» EXPLORE THE MATERIAL
- a) According to the class page on SpatialBroxOpticalFlow, what does the method mask3x3 do?
- b) List every interface that the class page on SpatialBroxOpticalFlow gives under "All Implemented Interfaces:".
- c) Decide whether each statement agrees with the class page on SpatialBroxOpticalFlow, answering yes or no and quoting the words that settle it: (i) SpatialBroxOpticalFlow extends AlgorithmBase. (ii) Dyy computes the first order Y derivative. (iii) In the constructor that takes parameters, verbose is a boolean.

» PASSAGE TO READ
↓↓↓

Package gov.nih.mipav.model.algorithms

Class SpatialBroxOpticalFlow

java.lang.Object
java.lang.Thread
gov.nih.mipav.model.algorithms.AlgorithmBase
gov.nih.mipav.model.algorithms.SpatialBroxOpticalFlow
All Implemented Interfaces:
ActionListener, WindowListener, Runnable, EventListener
public class SpatialBroxOpticalFlow extends AlgorithmBase

  • Field Details

  • Constructor Details

    • SpatialBroxOpticalFlow

      public SpatialBroxOpticalFlow()

    • SpatialBroxOpticalFlow

      public SpatialBroxOpticalFlow(ModelImage destuImg, ModelImage destvImg, ModelImage srcImg1, ModelImage srcImg2, double alpha, double gamma, int nscales, double zfactor, double TOL, int inner_iter, int outer_iter, boolean verbose)

  • Method Details

    • runAlgorithm

      public void runAlgorithm()
      Description copied from class: AlgorithmBase
      Actually runs the algorithm. Implemented by inheriting algorithms.
      Specified by:
      runAlgorithm in class AlgorithmBase

    • gaussian

      public void gaussian(double[] in, double[] out, int xdim, int ydim, double sigma, int bc, int precision)
      Convolution with a Gaussian

    • gaussian

      public void gaussian(double[] I, int xdim, int ydim, double sigma, int bc, int precision)
      Convolution with a Gaussian

    • mask3x3

      public void mask3x3(double[] input, double[] output, int nx, int ny, double[] mask)
      Function to apply a 3x3 mask to an image

    • Dxx

      public void Dxx(double[] I, double[] Ixx, int nx, int ny)
      Compute the second order X derivative

    • Dyy

      public void Dyy(double[] I, double[] Iyy, int nx, int ny)
      Compute the second order Y derivative

    • Dxy

      public void Dxy(double[] I, double[] Ixy, int nx, int ny)

↑↑↑

» ENTRIES SHOWN

↓↓↓

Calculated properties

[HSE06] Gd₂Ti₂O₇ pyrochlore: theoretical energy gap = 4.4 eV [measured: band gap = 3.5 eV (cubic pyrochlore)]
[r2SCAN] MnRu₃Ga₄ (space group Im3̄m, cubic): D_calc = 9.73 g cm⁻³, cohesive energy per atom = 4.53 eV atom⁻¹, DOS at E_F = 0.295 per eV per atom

↑↑↑
↓↓↓

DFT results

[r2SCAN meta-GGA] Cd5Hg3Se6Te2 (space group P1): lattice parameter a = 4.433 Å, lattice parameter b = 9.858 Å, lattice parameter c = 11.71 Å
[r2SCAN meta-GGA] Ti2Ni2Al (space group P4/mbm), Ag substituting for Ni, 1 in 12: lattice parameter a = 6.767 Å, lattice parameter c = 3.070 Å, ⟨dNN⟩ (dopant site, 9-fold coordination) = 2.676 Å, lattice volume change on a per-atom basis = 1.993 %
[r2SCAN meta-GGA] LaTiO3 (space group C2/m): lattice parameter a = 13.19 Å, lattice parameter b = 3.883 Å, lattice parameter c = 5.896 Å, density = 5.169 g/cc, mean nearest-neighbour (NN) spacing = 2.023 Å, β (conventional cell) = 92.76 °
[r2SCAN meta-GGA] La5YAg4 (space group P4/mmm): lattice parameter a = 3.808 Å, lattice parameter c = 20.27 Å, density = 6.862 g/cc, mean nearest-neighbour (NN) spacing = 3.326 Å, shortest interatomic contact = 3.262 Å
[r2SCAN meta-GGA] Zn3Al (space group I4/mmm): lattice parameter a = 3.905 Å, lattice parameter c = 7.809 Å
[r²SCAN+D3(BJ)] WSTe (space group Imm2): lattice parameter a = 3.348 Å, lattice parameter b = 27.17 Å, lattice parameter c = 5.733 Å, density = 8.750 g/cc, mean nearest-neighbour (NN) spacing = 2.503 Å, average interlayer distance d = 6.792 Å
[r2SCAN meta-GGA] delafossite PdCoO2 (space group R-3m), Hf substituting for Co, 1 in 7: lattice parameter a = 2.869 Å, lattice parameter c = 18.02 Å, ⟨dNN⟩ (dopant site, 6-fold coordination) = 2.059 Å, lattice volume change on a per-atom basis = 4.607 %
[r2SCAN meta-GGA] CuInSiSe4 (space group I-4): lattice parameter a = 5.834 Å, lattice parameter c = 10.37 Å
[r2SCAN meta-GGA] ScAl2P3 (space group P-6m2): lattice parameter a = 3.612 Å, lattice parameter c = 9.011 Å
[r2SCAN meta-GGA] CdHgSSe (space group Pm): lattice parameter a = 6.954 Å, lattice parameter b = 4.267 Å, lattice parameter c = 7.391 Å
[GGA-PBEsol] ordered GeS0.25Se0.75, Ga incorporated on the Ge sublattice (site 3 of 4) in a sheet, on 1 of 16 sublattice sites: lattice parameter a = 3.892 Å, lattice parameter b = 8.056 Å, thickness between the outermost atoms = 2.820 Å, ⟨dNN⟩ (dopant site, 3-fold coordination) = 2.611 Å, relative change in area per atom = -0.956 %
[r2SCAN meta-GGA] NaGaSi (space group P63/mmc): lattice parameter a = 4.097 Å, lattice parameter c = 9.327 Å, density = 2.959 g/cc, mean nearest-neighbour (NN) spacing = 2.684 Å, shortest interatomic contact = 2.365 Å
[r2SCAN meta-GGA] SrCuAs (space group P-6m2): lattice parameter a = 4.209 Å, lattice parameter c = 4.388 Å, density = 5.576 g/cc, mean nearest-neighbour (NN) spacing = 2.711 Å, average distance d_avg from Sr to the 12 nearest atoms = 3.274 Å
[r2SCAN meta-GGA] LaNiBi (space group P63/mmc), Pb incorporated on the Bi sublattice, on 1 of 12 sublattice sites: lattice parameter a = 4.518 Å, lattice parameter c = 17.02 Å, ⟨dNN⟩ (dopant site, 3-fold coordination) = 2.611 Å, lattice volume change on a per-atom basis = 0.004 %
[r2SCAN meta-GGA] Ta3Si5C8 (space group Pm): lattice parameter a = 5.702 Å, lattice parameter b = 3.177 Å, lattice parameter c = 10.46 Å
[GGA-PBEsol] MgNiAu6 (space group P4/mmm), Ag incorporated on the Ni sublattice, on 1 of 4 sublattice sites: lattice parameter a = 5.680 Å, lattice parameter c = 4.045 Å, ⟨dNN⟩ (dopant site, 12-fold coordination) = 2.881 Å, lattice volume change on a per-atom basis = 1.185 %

↑↑↑

» TASK RESULTS
- a) It applies a 3x3 mask to an image.

- b) ActionListener, WindowListener, Runnable, EventListener

- c)
(i) Yes: "public class SpatialBroxOpticalFlow extends AlgorithmBase"
(ii) No: "Compute the second order Y derivative"
(iii) Yes: "boolean verbose"